Vang Vieng was first settled around 1353 as a staging post between Luang Prabang and Vientiane. Originally named Mouang Song after the body of the deceased King Phra Nha Phao of Phai Naam was seen floating down the river, the town was renamed Vang Vieng during French colonial rule in the 1890s.
Significant expansion of the town and its infrastructure occurred during the 1964-73 Vietnam War when the US constructed an air force base and runway that was used by Air America. The airstrip was then called "Lima site 6". In more recent times, the town has grown substantially due to the influx of backpackers attracted by the opportunities for adventure tourism in a limestone karst landscape.
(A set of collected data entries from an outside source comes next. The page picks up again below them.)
compound	space group	system	functional	result
Ta5VPd2	P-4m2	-	PBEsol	DOS within ~0.2 eV of E<sub>F</sub> 1.162 states/eV per atom; spin polarization ratio near the Fermi energy 6.47 %; largest on-site spin moment 0.205 Bohr magnetons
Np2Rh2Sn	P4/mbm	+1% uniaxial strain along [001]	r²SCAN	DOS within ~0.2 eV of E<sub>F</sub> 0.906 states/eV per atom; spin polarization ratio near the Fermi energy 50.03 %; largest on-site spin moment 3.335 Bohr magnetons; ΔE vs. the undeformed cell 0.518 meV per atom; σ<sub>uniaxial</sub> (tensile > 0) 0.865 GPa
Ta<sub>5</sub>CN<sub>4</sub>	R-3m	at 3 gigapascals	r²SCAN	DOS within ~0.2 eV of E<sub>F</sub> 0.339 states/eV per atom
Sc<sub>3</sub>Ru<sub>2</sub>Ga	P4/mmm	+2% (001) biaxial strain	TM	DOS within ~0.2 eV of E<sub>F</sub> 0.501 states/eV per atom; ΔE vs. the undeformed cell 8.880 meV per atom; average in-plane stress (tensile positive) 4.136 GPa
BaPd<sub>2</sub>AsSb	I4/mmm	strained +2.25% in shear between [001] and [110]	SG4	DOS within ~0.2 eV of E<sub>F</sub> 0.456 states/eV per atom
Ca2Pt	R-3m	on the lattice of Ba2Pt	HSE06	DOS within ~0.2 eV of E<sub>F</sub> 0.371 states/eV per atom; average v<sub>F</sub> 3.767 10⁵ m/s
tetra-auricupride (AuCu)	-	-	PBEsol	DOS within ~0.2 eV of E<sub>F</sub> 0.278 states/eV per atom; average v<sub>F</sub> 9.605 10⁵ m/s
Hf2Al2NbN5	R-3m	-	HSE06	DOS within ~0.2 eV of E<sub>F</sub> 0.119 states/eV per atom
NbCu<sub>3</sub>	Fm-3m	-	LAK	DOS within ~0.2 eV of E<sub>F</sub> 0.379 states/eV per atom; average v<sub>F</sub> 4.105 10⁵ m/s
SrCu<sub>2</sub>SnSb<sub>2</sub>	P-3m1	-	r2SCAN+SOC	DOS within ~0.2 eV of E<sub>F</sub> 0.153 states/eV per atom
MgLa<sub>3</sub>N	Pmmm	-3% (010) biaxial strain	r²SCAN	DOS within ~0.2 eV of E<sub>F</sub> 0.947 states/eV per atom; ΔE vs. the undeformed cell 11.62 meV per atom; average in-plane stress (tensile positive) -2.191 GPa
Ti<sub>6</sub>CSe<sub>2</sub>	C2/m	-1.2% (001) biaxial strain	rMS-RPBEl	DOS within ~0.2 eV of E<sub>F</sub> 0.644 states/eV per atom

Vang Vieng has become a backpacker-oriented town, with the main street featuring guest houses, bars, restaurants, internet cafes, tour agencies, and Western tourists Attractions of the town include inner tubing and kayaking on the Nam Song River, which, until the third quarter of 2012, was lined with bars selling Beer Lao and Lao-Lao, and equipped with rope swings, zip lines, swimming and diving into blue lagoon, and large decks for socializing.
Vang Vieng locals have organised themselves into a cooperative business association to sell tubing as an activity, in a system in which 1,555 participating households are divided into 10 village units, with each village unit taking its turn on a ten-day rotation to rent inner-tubes to the tourists.